Book Blog

Monday, April 03, 2006

The Red Tent

by Anita Diamant

I'm writing this months later... I set up a draft to remind myself that I read it, but then it was left in my office and I didn't have a moment. And so, now I'm missing the fresh recollections that I had then. But better late than never, right?

Anyway, this was a great book. Inspired me to reread the story of Jacob, Isaac, Leah, Rachel, Esau and Dinah from the first place I heard it. It's a retelling of the biblical story from the women's perspective. Maybe it's a modern perspective that people today have some of the same needs and hopes and fears that they did 5,000 years ago, maybe it's something that we just forget from time to time. It's another book about families as a village, and about how even within families there are rips and tears and healing. Loving more and less, and loving differently as well. It's a story about devotion, to each other and ideas. There are more passages, probably better passages, and certainly more representative passages than the one below.

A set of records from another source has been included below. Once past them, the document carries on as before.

Relaxed structures: Sc3IrIn2Al3

In Sc3IrIn2Al3, every Ir atom was replaced by Cu or Au. Each began in the structure of Sc3IrIn2Al3, and the atoms and the lattice relaxed within its symmetry.

Sc3IrIn2Al3 (P-62m), relaxed in PBEsol (our DFT code):
{"group": "P-62m", "cell": {"a": 6.906, "c": 4.161}, "sites": [["Al", "3g", 0, 0.7724, 0.5], ["In", "2d", "1/3", "2/3", 0.5], ["Ir", "1a", 0, 0, 0], ["Sc", "3f", 0, 0.3981, 0]]}

Sc3IrIn2Al3 (P-62m), relaxed in TM (VASP):
{"group": "P-62m", "cell": {"a": 6.889, "c": 4.188}, "sites": [["Al", "3g", 0, 0.7735, 0.5], ["In", "2d", "1/3", "2/3", 0.5], ["Ir", "1a", 0, 0, 0], ["Sc", "3f", 0, 0.4021, 0]]}

Sc3CuIn2Al3 (P-62m), relaxed in PBEsol (our DFT code):
{"group": "P-62m", "cell": {"a": 6.948, "c": 4.054}, "sites": [["Al", "3g", 0, 0.7704, 0.5], ["Cu", "1a", 0, 0, 0], ["In", "2d", "1/3", "2/3", 0.5], ["Sc", "3f", 0, 0.3959, 0]]}

Sc3AuIn2Al3 (P-62m), relaxed in PBEsol (our DFT code):
{"group": "P-62m", "cell": {"a": 6.966, "c": 4.165}, "sites": [["Al", "3g", 0, 0.7633, 0.5], ["Au", "1a", 0, 0, 0], ["In", "2d", "1/3", "2/3", 0.5], ["Sc", "3f", 0, 0.4096, 0]]}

But this is the one that I like right now.

"I can still feel how my mothers loved me. I have cherished their love always. It sustained me. It kept me alive. Even after I left them, and even now, so long after their deaths, I am comforted by their memory.
I carried my mothers' tales into the next generation, but the stories of my life were forbiddend to me, ad that silence nearly killed the heart in me... And now you come to me - woment with hands and feet as soft as a queen's, with more cooking pots than you need, so safe in childbed and free with your tongues. You come hungry for the story that was lost. You crave words to fill the great silence that swallowed me, and my mothers, and my grandmothers before them.
I wish I had more to tell of my grandmothers. It is terrible how much has been forgotten, which is why, I suppose, remembering seems a holy thing.
I am so grateful that you have come. I will pour out everything inside me so you may leave this table satisfied and fortified. Blessings on your eyes. Blessings on your children. Blessings on the ground beneath you. My heart is a ladle of sweet water, brimming over."